-- Exercise instructions --
In the message about the Build and Growth squads, what did Maya Chen bring up?

-- Extracted text --
*** Block opens ***
Here's what I'm seeing: Build squad comes in here talking about shipping features, hitting deadlines, iterating fast. Growth squad's like "yeah but WHO are we building for and WHY?" And they're both right! But I've noticed they're almost speaking different languages. Last week, @Rex Holloway mentioned something about "technical debt as growth investment" and I could literally see Build squad's eyes glaze over. Then @Maya Chen brought up user retention curves and Growth started nodding like it was obvious, but Build was asking clarifying questions like they were hearing it for the first time. That's not just a rivalry — that's people optimizing for completely different metrics.
The thing that gets me though? I think Build squad is secretly more growth-focused than they admit, and Growth squad needs Build's velocity way more than they'd like to acknowledge. I've watched projects stall when we don't ship anything, and I've watched other projects become beautiful museums nobody uses. So maybe the real question isn't which approach is "right" — it's whether we're actually building feedback loops between these teams, or if we're just letting them exist in parallel universes.
What I'm genuinely curious about: Do you think this divide exists because we've actually structured our incentives that way? Like, are we accidentally creating teams that optimize for incompatible goals? And more importantly — what would it look like if Build and Growth weren't just talking *at* each other but actually designing together from day one?
*** Block closes ***
-- Excerpted records --
*** Block opens ***
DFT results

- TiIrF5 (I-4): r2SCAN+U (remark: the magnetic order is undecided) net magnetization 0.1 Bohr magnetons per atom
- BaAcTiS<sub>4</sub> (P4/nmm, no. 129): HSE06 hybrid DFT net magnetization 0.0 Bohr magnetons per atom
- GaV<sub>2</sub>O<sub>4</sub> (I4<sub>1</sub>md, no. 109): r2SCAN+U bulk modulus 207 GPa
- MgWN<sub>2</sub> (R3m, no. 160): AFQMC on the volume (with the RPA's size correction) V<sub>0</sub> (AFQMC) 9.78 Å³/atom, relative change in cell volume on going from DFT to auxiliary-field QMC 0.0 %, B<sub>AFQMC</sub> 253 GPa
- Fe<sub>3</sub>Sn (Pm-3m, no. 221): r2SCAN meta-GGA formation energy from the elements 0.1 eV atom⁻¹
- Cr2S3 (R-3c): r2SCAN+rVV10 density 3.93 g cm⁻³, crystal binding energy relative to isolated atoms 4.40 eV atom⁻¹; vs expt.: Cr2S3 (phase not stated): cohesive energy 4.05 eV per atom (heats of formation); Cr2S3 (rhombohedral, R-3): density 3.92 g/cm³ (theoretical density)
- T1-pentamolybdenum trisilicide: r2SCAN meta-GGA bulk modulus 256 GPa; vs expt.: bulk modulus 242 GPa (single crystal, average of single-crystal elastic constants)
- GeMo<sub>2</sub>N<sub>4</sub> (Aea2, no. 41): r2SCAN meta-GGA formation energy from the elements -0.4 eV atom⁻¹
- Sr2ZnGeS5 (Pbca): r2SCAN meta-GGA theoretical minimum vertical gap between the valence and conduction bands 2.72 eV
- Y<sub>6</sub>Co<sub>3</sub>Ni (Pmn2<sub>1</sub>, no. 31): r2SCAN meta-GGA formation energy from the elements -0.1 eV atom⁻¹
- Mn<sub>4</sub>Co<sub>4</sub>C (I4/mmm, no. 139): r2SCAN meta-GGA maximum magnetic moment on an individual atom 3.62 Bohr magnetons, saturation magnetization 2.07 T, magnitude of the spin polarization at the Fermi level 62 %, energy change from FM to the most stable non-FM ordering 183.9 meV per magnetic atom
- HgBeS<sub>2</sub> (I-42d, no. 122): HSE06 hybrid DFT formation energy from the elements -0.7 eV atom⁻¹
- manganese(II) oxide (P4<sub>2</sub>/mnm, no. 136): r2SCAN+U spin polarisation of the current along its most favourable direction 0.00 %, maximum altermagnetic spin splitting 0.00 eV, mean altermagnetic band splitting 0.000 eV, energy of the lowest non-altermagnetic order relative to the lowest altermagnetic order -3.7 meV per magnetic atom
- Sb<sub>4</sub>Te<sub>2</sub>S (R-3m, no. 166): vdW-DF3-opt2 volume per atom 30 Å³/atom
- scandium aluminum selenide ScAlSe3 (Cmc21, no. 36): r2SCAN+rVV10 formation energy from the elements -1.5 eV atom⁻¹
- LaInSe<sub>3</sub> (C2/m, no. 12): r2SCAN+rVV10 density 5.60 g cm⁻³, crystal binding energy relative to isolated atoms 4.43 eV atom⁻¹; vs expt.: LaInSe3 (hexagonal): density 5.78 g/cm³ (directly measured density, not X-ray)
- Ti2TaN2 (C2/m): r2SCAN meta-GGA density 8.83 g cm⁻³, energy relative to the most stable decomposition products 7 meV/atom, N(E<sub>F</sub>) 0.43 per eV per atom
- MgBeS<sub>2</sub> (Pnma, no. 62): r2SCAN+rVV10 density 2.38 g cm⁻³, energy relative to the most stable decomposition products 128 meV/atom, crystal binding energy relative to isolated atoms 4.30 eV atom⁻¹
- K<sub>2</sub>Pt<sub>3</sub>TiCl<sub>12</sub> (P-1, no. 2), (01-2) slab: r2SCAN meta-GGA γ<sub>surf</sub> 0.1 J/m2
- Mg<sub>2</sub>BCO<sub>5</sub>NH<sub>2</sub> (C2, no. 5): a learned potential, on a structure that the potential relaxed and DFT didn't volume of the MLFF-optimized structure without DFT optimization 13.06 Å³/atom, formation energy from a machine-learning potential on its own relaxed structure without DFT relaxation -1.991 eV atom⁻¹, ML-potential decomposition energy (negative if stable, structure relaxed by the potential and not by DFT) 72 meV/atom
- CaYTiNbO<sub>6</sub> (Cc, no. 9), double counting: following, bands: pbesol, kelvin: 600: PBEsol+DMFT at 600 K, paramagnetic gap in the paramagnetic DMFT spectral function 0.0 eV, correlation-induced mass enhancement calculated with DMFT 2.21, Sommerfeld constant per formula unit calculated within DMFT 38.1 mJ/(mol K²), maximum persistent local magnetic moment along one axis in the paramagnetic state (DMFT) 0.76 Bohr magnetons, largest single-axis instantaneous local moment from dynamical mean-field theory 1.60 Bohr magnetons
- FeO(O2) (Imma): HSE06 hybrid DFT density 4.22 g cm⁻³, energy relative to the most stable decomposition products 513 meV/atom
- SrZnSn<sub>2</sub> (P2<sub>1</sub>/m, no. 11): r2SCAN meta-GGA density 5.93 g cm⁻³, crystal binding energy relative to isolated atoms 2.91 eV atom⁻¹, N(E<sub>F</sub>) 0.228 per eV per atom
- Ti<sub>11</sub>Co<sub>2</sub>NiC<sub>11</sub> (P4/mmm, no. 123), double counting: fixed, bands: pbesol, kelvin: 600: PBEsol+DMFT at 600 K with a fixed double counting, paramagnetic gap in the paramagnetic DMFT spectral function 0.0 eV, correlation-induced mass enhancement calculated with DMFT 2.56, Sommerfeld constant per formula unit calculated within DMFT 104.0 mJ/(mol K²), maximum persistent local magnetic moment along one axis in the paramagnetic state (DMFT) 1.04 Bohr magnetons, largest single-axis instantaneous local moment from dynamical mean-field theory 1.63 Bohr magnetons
*** Block closes ***
*** Block opens ***
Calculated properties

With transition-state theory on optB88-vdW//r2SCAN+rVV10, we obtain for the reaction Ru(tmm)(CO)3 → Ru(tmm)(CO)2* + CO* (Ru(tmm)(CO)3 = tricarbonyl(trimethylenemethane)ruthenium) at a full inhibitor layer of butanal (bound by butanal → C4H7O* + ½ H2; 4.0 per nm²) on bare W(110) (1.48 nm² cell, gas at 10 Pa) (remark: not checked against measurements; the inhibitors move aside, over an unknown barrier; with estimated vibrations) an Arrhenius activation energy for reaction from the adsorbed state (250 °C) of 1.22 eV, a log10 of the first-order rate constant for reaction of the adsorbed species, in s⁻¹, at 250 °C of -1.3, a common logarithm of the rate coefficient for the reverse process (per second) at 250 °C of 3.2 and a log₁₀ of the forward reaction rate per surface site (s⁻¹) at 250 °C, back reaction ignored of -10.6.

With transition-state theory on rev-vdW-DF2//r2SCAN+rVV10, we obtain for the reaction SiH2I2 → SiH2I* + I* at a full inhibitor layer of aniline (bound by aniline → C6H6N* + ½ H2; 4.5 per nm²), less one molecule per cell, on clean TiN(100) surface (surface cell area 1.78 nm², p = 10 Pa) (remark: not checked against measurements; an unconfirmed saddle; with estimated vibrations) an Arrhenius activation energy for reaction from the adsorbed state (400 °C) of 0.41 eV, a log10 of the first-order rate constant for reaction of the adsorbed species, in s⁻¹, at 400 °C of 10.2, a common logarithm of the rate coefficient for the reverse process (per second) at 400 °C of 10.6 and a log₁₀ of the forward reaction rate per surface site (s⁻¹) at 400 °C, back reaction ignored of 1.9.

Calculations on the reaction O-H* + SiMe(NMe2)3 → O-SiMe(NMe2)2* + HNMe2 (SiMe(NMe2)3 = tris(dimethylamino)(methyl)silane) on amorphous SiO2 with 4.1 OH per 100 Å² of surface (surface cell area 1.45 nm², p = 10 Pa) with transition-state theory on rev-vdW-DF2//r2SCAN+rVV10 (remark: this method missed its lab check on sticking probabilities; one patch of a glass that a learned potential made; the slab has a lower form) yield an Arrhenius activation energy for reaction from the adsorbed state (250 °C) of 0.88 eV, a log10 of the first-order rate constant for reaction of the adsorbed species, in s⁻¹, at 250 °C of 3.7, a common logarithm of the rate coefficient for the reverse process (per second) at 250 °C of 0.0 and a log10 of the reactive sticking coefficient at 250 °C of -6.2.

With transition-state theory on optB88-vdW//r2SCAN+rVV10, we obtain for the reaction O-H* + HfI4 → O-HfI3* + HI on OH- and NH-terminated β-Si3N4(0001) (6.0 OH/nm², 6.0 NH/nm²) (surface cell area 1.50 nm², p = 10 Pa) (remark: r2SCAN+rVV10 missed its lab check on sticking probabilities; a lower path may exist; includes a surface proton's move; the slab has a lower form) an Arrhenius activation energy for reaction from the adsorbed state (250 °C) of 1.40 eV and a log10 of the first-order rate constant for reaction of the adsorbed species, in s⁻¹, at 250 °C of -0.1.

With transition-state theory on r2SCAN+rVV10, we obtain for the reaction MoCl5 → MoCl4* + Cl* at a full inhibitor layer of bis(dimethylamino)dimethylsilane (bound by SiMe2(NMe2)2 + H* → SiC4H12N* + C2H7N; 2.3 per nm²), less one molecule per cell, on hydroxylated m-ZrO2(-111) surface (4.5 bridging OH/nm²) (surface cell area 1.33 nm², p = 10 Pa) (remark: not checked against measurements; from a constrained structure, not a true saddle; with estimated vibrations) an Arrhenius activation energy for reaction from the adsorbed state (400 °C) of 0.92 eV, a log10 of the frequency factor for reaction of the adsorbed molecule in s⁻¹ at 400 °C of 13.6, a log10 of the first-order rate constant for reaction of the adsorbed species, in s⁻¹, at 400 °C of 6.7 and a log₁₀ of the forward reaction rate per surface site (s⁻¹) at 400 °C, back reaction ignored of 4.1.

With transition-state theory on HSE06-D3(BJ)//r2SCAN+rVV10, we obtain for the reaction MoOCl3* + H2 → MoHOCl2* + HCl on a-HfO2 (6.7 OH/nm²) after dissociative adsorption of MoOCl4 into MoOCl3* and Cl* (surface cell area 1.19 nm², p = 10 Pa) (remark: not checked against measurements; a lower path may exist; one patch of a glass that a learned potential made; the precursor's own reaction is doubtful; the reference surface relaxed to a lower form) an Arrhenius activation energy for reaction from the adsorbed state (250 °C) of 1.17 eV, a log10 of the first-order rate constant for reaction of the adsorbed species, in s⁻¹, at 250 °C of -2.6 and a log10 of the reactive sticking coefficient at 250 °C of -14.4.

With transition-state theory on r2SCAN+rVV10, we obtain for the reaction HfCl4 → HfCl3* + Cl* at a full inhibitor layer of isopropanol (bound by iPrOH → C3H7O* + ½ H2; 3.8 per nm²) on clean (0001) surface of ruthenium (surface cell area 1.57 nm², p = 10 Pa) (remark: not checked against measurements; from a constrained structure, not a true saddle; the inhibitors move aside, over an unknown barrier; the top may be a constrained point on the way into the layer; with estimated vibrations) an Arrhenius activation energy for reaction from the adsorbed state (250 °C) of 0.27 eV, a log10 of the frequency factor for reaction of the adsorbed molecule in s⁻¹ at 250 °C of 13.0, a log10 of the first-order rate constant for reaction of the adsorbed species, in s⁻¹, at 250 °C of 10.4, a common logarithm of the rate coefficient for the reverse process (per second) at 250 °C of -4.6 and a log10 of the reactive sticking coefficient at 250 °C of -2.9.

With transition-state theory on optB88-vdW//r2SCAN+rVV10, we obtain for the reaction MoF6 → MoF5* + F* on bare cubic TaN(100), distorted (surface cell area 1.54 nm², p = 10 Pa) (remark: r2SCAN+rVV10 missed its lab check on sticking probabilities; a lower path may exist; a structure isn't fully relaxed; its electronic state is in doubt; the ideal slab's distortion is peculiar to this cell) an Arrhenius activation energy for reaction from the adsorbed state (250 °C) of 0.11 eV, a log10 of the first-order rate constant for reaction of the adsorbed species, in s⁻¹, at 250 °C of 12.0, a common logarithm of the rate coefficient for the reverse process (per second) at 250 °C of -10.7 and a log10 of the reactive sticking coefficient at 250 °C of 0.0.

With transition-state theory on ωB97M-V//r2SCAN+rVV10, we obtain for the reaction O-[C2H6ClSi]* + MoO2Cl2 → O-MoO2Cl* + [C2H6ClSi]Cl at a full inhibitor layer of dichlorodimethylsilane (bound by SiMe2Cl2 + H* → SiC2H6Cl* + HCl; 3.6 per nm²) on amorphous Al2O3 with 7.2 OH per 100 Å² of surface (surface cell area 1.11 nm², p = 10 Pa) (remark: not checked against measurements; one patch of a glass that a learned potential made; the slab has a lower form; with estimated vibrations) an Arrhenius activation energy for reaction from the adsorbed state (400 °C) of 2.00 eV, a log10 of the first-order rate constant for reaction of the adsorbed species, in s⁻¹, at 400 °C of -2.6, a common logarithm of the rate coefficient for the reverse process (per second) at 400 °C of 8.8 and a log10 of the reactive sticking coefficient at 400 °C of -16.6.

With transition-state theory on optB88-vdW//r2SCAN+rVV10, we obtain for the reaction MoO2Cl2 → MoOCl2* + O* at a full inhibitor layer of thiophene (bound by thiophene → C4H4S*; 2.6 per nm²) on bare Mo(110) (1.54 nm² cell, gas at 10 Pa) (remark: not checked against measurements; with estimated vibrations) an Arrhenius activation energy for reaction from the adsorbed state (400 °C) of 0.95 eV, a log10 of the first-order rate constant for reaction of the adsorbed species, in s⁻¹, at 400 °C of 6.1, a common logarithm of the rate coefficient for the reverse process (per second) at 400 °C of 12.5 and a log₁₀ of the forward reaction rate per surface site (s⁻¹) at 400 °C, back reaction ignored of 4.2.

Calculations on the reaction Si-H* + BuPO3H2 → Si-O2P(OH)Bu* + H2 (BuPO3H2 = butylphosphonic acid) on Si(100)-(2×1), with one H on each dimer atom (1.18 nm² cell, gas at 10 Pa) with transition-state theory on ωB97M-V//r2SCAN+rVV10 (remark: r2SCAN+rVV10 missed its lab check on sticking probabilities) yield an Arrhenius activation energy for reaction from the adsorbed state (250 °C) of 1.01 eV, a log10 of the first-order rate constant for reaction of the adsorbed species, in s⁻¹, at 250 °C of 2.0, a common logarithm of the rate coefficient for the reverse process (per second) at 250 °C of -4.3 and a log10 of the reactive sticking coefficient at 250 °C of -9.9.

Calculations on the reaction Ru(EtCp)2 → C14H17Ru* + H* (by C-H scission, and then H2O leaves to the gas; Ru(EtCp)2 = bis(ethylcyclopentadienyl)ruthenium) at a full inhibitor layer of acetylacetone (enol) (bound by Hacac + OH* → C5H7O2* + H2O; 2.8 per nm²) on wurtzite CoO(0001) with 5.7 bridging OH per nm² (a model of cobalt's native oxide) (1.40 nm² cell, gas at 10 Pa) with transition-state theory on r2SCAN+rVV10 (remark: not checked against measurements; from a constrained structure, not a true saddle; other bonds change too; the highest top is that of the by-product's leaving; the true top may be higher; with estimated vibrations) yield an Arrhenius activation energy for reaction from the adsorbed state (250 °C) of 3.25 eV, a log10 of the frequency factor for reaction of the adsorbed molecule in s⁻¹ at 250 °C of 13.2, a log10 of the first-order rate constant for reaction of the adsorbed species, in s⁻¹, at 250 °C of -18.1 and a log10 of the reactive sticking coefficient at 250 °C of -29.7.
*** Block closes ***
-- Output of the exercise --
User retention curves.